‘Crew does not survive’: Ukrainians reveal Abrams tank troubles

29 May, 2024 16:39 / Updated 7 months ago
The US-made vehicles have reportedly proven inadequate on the modern battlefield, officers have told CNN

Main battle tanks the US has provided to Ukraine have inadequate armor and ammunition for the modern battlefield, their operators have admitted to CNN, complaining about being priority targets for Russian drones.

US President Joe Biden announced the delivery of 31 Abrams tanks to Kiev in January 2023, reportedly as a way to pressure other NATO countries to send German-made Leopards in larger numbers. 

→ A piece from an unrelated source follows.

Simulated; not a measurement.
{"formula": "Cr2ZrO8", "space_group": "Pmn2_1", "property": "refractive index and optical absorption", "method": {"name": "r²SCAN by independent particles, moved to HSE06's gap, without excitons, local fields, phonons or spin–orbit coupling", "program": "dft", "known_error": "In our tests on 54 crystals with direct gaps over 1.2 eV, it missed the refractive index measured below the gap by 3% on average, while Abbe numbers were about a quarter too high, and absorption near the edge was often only half the measured."}, "notes": ["The chromate ion also absorbs light below this gap, by an excitation within the ion, so the gap is no edge of absorption. The onsets and the Abbe number are then too high, and the index too low.", "The onsets share the error of HSE06's gap. We have no test on chromates, and in our tests on 35 oxides of other early transition metals with wide gaps, HSE06 lay 1.0 eV above the measured edge of absorption on average.", "Coordinates of k are in the reciprocal axes of the conventional cell.", "The remaining notes are on the crystal's structure and ground state.", "In a chromate or an alkali metal's vanadate, the gap in r²SCAN can be too wide, as four were by 15 to 23% in our tests."], "values": {"refractive_index_at_long_wavelengths": 2.03, "electronic_permittivity": 4.11, "refractive_index_at_589_nm": 2.13, "refractive_index_at_589_nm_by_polarisation": {"along a": 2.14, "along b": 2.13, "along c": 2.13}, "birefringence_at_long_wavelengths": 0.008, "birefringence_at_589_nm": 0.006, "abbe_number": 13, "onset_of_direct_absorption_at_1_per_μm_eV": 3.73, "onset_above_band_gap_eV": 0.13, "onset_of_direct_absorption_at_10_per_μm_eV": 3.86, "direct_absorption_at_589_nm_per_μm": 0, "efficiency_of_an_ideal_solar_cell_0.5_μm_thick_by_direct_absorption_percent": 0.5}, "structure": {"cell": {"a": 5.68, "b": 7.622, "c": 8.814}, "sites": [["Cr", "2a", 0, 0.0369, 0], ["Cr", "2a", 0, 0.5852, 0.3233], ["Zr", "2a", 0, 0.2459, 0.6178], ["O", "2a", 0, 0.1021, 0.8203], ["O", "2a", 0, 0.1996, 0.1077], ["O", "2a", 0, 0.4018, 0.4266], ["O", "2a", 0, 0.7477, 0.4317], ["O", "4b", 0.2377, 0.9144, 0.0341], ["O", "4b", 0.2401, 0.5943, 0.2154]], "relaxed_in": "r²SCAN", "starting_structure": "a guess, made by putting other elements into another crystal's structure, and relaxing or resizing it with learned potentials"}, "ground_state": {"method": "r²SCAN", "program": "dft", "energy_above_hull_meV_per_atom": 0, "magnetic_order": "none"}, "notes_on_the_results": {"notes": ["Every transition is moved up by 1.01 eV, which makes the least direct gap 3.70 eV, as in HSE06. The band gap in HSE06 is 3.60 eV, and without phonons nothing is absorbed between the two.", "The transition across r²SCAN's least direct gap, at a point near k = (0, 0.5, 0.17), is forbidden or nearly so: its Kane energy 2|p|²/m is under 0.01 eV. The first transition at that point whose mean Kane energy is 1 eV or more lies 2.42 eV higher.", "The polarisations' onsets lie close together: their spread, from where one reaches 1 per μm to where all do, is 0.05 eV.", "Up to 11 eV, the mean ε₂, smoothed, has 5 peaks, of which the lowest in energy and the most prominent are 7.4 at 4.4 eV, 4.4 at 5.7 eV, 5.2 at 7.9 eV and 3.5 at 9.0 eV."]}, "run_times": {"this_property": ["HSE06 single point with band energies (22 atoms, 36 k-points, bands at 12 k-points): 80 s on 16 vCPUs (AMD EPYC).", "r²SCAN single point with independent-particle optics, 2 runs (22 atoms, 48 k-points): 61 s (1 k-point for the optics, 68 empty bands) and 11 min (107 empty bands) on 4 vCPUs (AMD EPYC).", "Together these used 68 vCPU-minutes."]}}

Though the tanks arrived too late for last year’s summer offensive, they entered battle in February. Russian forces have documented eight Abrams kills so far. One of the wrecked tanks was even towed to Moscow as a trophy.

“Its armor is not sufficient,” one soldier from Ukraine’s 47th Mechanized Brigade, stationed in Donbass, told CNN – the first Western channel to observe the Abrams on the Ukrainian battlefield.

“It doesn’t protect the crew. For real, today this is the war of drones. So now, when the tank rolls out, they always try to hit them,” said the soldier, identified only by the callsign ‘Joker.’

“Without defense, the crew doesn’t survive on the battlefield,” said his teammate, ‘Dnipro.’

The 47th is the only Ukrainian unit operating the US-made tanks. The brigade is now working on field modifications to the M1A1, including mounting boxes of reactive armor – as witnessed by CNN – as well as wire frames that the Ukrainians previously derided as “cope cages” when employed by the Russians.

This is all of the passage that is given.